→ How to complete this task: For the records below, print the lines from the line with "Q: What does r2SCAN meta-GGA give for a" through the line with "A: The mean" exactly as written; include both end lines and exclude the rest.

→ Stored data:
* * * * * * * * *

Computed values

## NbMn [R-3m]
PBE results
N(E) within ~0.2 eV of E_F: 0.998 states/eV per atom
⟨v_F⟩: 4.450 10⁵ m/s

## Ga2AlAs3 [P3m1], biaxially strained by -0.75% in the (0001) plane
RPBE+D3(BJ) results
computed energy band gap: 0.88 eV

## MgZnO2 [Pm], biaxially strained by +1% in the (010) plane
PET-OMat-S (machine-learned potential) results
energy relative to the unstrained structure: 1.363 meV/atom
direction-averaged in-plane stress σ_ip (positive for tension): 1.833 GPa

## wurtzite CdSe [P6_3mc], [0001] axis strained uniaxially by +3%
PET-OMAD-S+D3(BJ) (machine-learned potential) results
frequency of the lowest Γ-point optical mode (negative values denote imaginary frequencies): 30.96 cm-1

## InAuS [Cmme]
LDA results
remark: doubtful
N(E) within ~0.4 eV of E_F: 0.287 states/eV per atom

## BaAl4 [I4/mmm], biaxially strained by +4.5% in the (001) plane
PBE results
computed energy band gap: 0.00 eV

## MoSSe, two-dimensional structure
PBEsol results
remark: doubtful
electron affinity: 4.37 eV

## Mo4S2Se3Te3 [Pm]
PBE+D3(BJ) results
N(E) within ~0.4 eV of E_F: 0.367 states/eV per atom

## ScGaO3 [R3c], at the lattice parameters of InGaO3
LDA results
remark: doubtful
direction-averaged hole mass m_h (harmonic mean): 1.982 m₀

## NbMoO5 [Amm2], at the lattice parameters of VMoO5
PBEsol results
remark: doubtful
N(E) within ~0.2 eV of E_F: 0.298 states/eV per atom

## α-Sn, [111] axis strained uniaxially by +1.5%
PBE results
computed energy band gap: 0.00 eV
experiment: unstrained Sn (Fd-3m): band gap = 0 eV (at an unstated temperature)

## In2TeSe [R3m], at 2 gigapascals
LDA results
average volume per atom: 28.6 A^3/atom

Simulation summary

Q: What does r2SCAN meta-GGA give for a gallium atom occupying an aluminum lattice site in L21 AlCo₂Zr (1 in 8)?
A: The D(E) averaged from about 0.4 eV below to about 0.4 eV above EF is 0.434 states/eV per atom, the spin polarisation near the Fermi level is 56.69 %, the net μ_spin per cell is 8.003 μB and the max. atomic spin moment ms is 0.796 μB.

Task: estimate the r2SCAN meta-GGA result for the neutral barium vacancy in BaCdS₂ (space group Pnma, #62) (32-atom cell) (remark: doubtful: the cells may be in different spin or electronic states, so their differences needn't come from the stated change).
Answer: calculated largest energy gap near the Fermi level 1.936 eV

Task: estimate the HSE06 hybrid DFT result for an iron atom occupying a cobalt lattice site (site 2 of 4) in Co₈InZr₃ (space group P3m1, #156) (1 in 24) (remark: doubtful: it includes the strain energy of another functional's geometry).
Answer: substitutional energy 0.17 eV

Q: What does r2SCAN meta-GGA give for the neutral nickel vacancy (site 3 of 3) in Al₂Ni₅Zn (space group Cmmm, #65) (32-atom cell)?
A: The mean radial displacement of the defect's first coordination shell (positive outward) is -0.019 Å and the maximum host-atom displacement is 0.126 Å.

Q: What does HSE06 hybrid DFT give for the (110) surface of IrRh3 (space group Pmmm) (4.4 Å film) (remark: doubtful)?
A: The D(E) averaged from about 0.2 eV below to about 0.2 eV above EF is 0.961 states/eV per atom.

Task: estimate the MEAM (force field) result for Ni₄Pt₅ (space group I4/mmm, #139) (remark: without LO-TO splitting).
Answer: highest optical phonon frequency at Γ 218 cm^-1

Task: estimate the GGA-PBEsol result for CoGeW (space group P6̄2m, #189) (remark: without LO-TO splitting).
Answer: highest optical phonon frequency at Γ 309 cm^-1

Task: estimate the GGA-PBEsol result for a (001) surface slab of Al₃Fe₄ (about 10 Å thick ({100} on the underlying cubic axes), with Ga for the outermost Al).
Answer: magnetic moment per atom 1.16 μB/atom

Task: estimate the PET-MAD-S 1.6 (machine-learned potential) result for Cd₃LaMgSr₃ (space group I4/mmm, #139).
Answer: polycrystalline shear wave velocity 1.922 km/s and θD from the mean sound velocity 198.9 K

Task: estimate the HSE06+D3(BJ) result for a neutral S vacancy (site 2 of 5) in Sn4PtS10 (space group P-3m1) (45-atom cell).
Answer: calculated largest energy gap near the Fermi level 1.468 eV and calculated gap between the highest occupied and lowest unoccupied levels 1.468 eV

Q: What does r²SCAN+D3(BJ) give for the neutral selenium vacancy (site 4 of 5) in SSe₇Sn₂Ti₂ (space group P1, #1) (36-atom cell)?
A: The D(E) averaged from about 0.4 eV below to about 0.4 eV above EF is 0.249 states/eV per atom.

Task: estimate the GGA-PBEsol result for a neutral scandium-on-yttrium antisite defect (site 2 of 2) in InN₃ScY (space group C2, #5) (48-atom cell).
Answer: calculated largest energy gap near the Fermi level 1.445 eV and calculated gap between the highest occupied and lowest unoccupied levels 1.445 eV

* * * * * * * * *

→ Result of the task:
Q: What does r2SCAN meta-GGA give for a gallium atom occupying an aluminum lattice site in L21 AlCo₂Zr (1 in 8)?
A: The D(E) averaged from about 0.4 eV below to about 0.4 eV above EF is 0.434 states/eV per atom, the spin polarisation near the Fermi level is 56.69 %, the net μ_spin per cell is 8.003 μB and the max. atomic spin moment ms is 0.796 μB.

Task: estimate the r2SCAN meta-GGA result for the neutral barium vacancy in BaCdS₂ (space group Pnma, #62) (32-atom cell) (remark: doubtful: the cells may be in different spin or electronic states, so their differences needn't come from the stated change).
Answer: calculated largest energy gap near the Fermi level 1.936 eV

Task: estimate the HSE06 hybrid DFT result for an iron atom occupying a cobalt lattice site (site 2 of 4) in Co₈InZr₃ (space group P3m1, #156) (1 in 24) (remark: doubtful: it includes the strain energy of another functional's geometry).
Answer: substitutional energy 0.17 eV

Q: What does r2SCAN meta-GGA give for the neutral nickel vacancy (site 3 of 3) in Al₂Ni₅Zn (space group Cmmm, #65) (32-atom cell)?
A: The mean radial displacement of the defect's first coordination shell (positive outward) is -0.019 Å and the maximum host-atom displacement is 0.126 Å.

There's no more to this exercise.